Columbia’s Strom Law Firm has sued the National Football League in U.S. District Court in South Carolina on behalf of five former players who accuse the league of deliberately concealing scientific evidence that linked repeated concussions to extensive brain damage.
“This lawsuit is all about player safety and player health,” said Bakari Sellers of the firm. “For those players who have retired from the game, it’s our hope that they will have the opportunity to live healthy lives and no longer have to worry about how they’re going to deal with their debilitating neurological issues. The NFL did not disclose to these players the neurological risks that come with repetitive head trauma and has since begun to make the changes necessary to put player safety first.”
The players — Stephen Davis (Carolina Panthers, Washington Redskins) along with his wife Dee Dee Davis, Corey Miller (NY Giants, Minnesota Vikings), Langston Moore (Arizona Cardinals, Detroit Lions, Cincinnati Bengals), Travis Williams (Atlanta Falcons), and Henry Taylor (Detroit Lions, Atlanta Falcons, Chicago Bears, Miami Dolphins) – accuse the NFL of dragging its feet over the past 16 years, misleading players as to the effects of repeated concussions and concealing evidence linking dementia and other cognitive disorders to brain injuries.
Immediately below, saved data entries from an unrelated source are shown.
cubic perovskite BaNiO3 (Pm-3m), on the lattice of SrNiO3
functional: r2SCAN+rVV10
remark: doubtful
net moment: 0.28 μB per atom

Ga3Se2 (R-3m)
functional: DFT (LDA)
density of states within about 0.2 eV of the Fermi level: 0.268 states/eV per atom

NaCaClBr2 (No. 63)
functional: PBE0
computed smallest direct gap: 6.255 eV

InAlO3 (No. 161)
functional: hybrid DFT (HSE06)
computed band gap: 4.19 eV

CuIr7 (No. 225)
functional: hybrid DFT (HSE06)
computed band gap: 0.00 eV

Li2MgF4 (Cmmm)
functional: PET-MAD-S 1.6+D3(BJ) (machine-learned potential)
shear modulus (Hill average): 34.02 GPa
Young's modulus (Hill average): 84.61 GPa
Poisson's ratio (Hill average): 0.243
longitudinal speed of sound in a polycrystal: 6.035 km/s
transverse speed of sound in a polycrystal: 3.514 km/s
elastic Debye temperature: 541.8 K

TiCo2P2 (I4/mmm)
functional: optPBE-vdW
volume: 12.3 Å³ per atom

Rb2Li2ZrSe4 (No. 21)
functional: TASK
hole mass (harmonic mean over directions): 1.040 m_e

TaPt2Ni (No. 139), +2% [001] uniaxial strain
functional: DFT (r2SCAN)
lattice constant a: 3.832 Å
lattice constant c: 7.956 Å
density: 17.90 g/cm³
mean distance to the nearest neighbour: 2.710 Å
shortest distance from Ni to its first shell of neighbours: 2.710 Å
longest distance from Ni to its first shell of neighbours: 2.762 Å

MgMnF6 (No. 148), under 10 GPa
functional: DFT (r2SCAN)
net moment: 0.38 μB per atom

Gd2S3-type yttrium oxide, under 7.5 GPa
functional: hybrid DFT (HSE06)
computed smallest direct gap: 4.236 eV
experiment: Y2O3 (Ia-3) at ambient pressure: band gap = 5.6 eV (approximate value)

Lu6O3N2 (No. 12)
functional: SevenNet-l3i5 (machine-learned potential)
remark: without LO-TO splitting
top optical phonon: 464 cm⁻¹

As an example, the players point to the Mild Traumatic Brain Injury (“MTBI”) Committee launched in 1994 — headed by Dr. Elliot Pellman, a rheumatologist with training in the treatment of joints and muscles, not head injuries, and his replacements, Drs. Ira Casson and David Viano, who allegedly dismissed outside studies and evidence linking head injuries to ongoing neurological problems.
The complaint — which states claims for negligence, fraud, misrepresentation, and loss of consortium on behalf of player’s spouses and seeks damages, including punitives – will now join more than 80 player lawsuits consolidated in a master complaint filed in June, as reported by the Associated Press. The master complaint is pending before U.S. Senior District Judge Anita Brody in Pennsylvania.
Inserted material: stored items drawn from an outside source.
ordered CsSn0.5Ge0.5Br3 (space group No. 83) by MACE-MPA-0 (machine-learned potential) → single-crystal elastic constant C44 8.10 GPa, polycrystalline Poisson's ratio ν (Hill average) 0.271, vL (polycrystal) 2.961 km/s, isotropic aggregate VS 1.659 km/s, Debye temperature from elastic constants 163.3 K
TaMo3S5Te3 (space group Pm), +0.8% uniaxial strain along [100] by PBE+D3(BJ) → calculated band gap 0.00 eV
Ba2ZrPbO6 (space group P4/mmm), +1.5% uniaxial strain along [001] by PET-OMAD-S+D3(BJ) (machine-learned potential) → total energy per atom referenced to zero strain 2.375 meV atom⁻¹, uniaxial stress (tension positive) 3.362 GPa
ordered Ge0.5Si2.5C (space group No. 160), (0001) biaxial strain, ε = +1% by PBEsol → calculated band gap 0.00 eV
RhCoPt2 (space group C2/m), -2% uniaxial strain along [001] by SevenNet-l3i5 (machine-learned potential) → atomic volume 14.4 Å³/atom
InBNSb (space group No. 160), uniaxially strained by +1.5% along [11-20] by SevenNet-l3i5 (machine-learned potential) → total energy per atom referenced to zero strain 0.589 meV atom⁻¹, uniaxial stress (tension positive) 0.689 GPa
NiLuP (space group No. 216) by PBE → K0 117 GPa
Ag3Au3Sn2 (space group P-6m2) by optB86b-vdW → density of states within about 0.2 eV of the Fermi energy 0.268 states/eV per atom
InSb by PBE → ΔHf -0.13 eV atom⁻¹; vs measured: formation enthalpy = -30.5 kJ/mol
TlSr (space group No. 221) by PET-MAD-S 1.6 (machine-learned potential) → ΔHf -0.53 eV atom⁻¹
NbInBa2O6 (space group No. 123), (001) biaxial strain, ε = +1% by HSE06@PBE → calculated minimum direct band gap 3.359 eV
ordered In0.5Al0.5P0.5Sb0.375As0.125 (space group No. 160), (0001) biaxial strain, ε = +0.5% by PBE → calculated minimum direct band gap 0.194 eV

Thousands of players, spouses and other relatives are plaintiffs in those suits and are seeking to hold the league responsible for the ongoing care of those affected with dementia, Alzheimer’s and other similar disorders as well as for ongoing monitoring of those concerned about developing those conditions.
Davis, Miller and Taylor now reside in South Carolina.
Sellers says his firm plans on filing additional complaints on behalf of former players before the end of the month.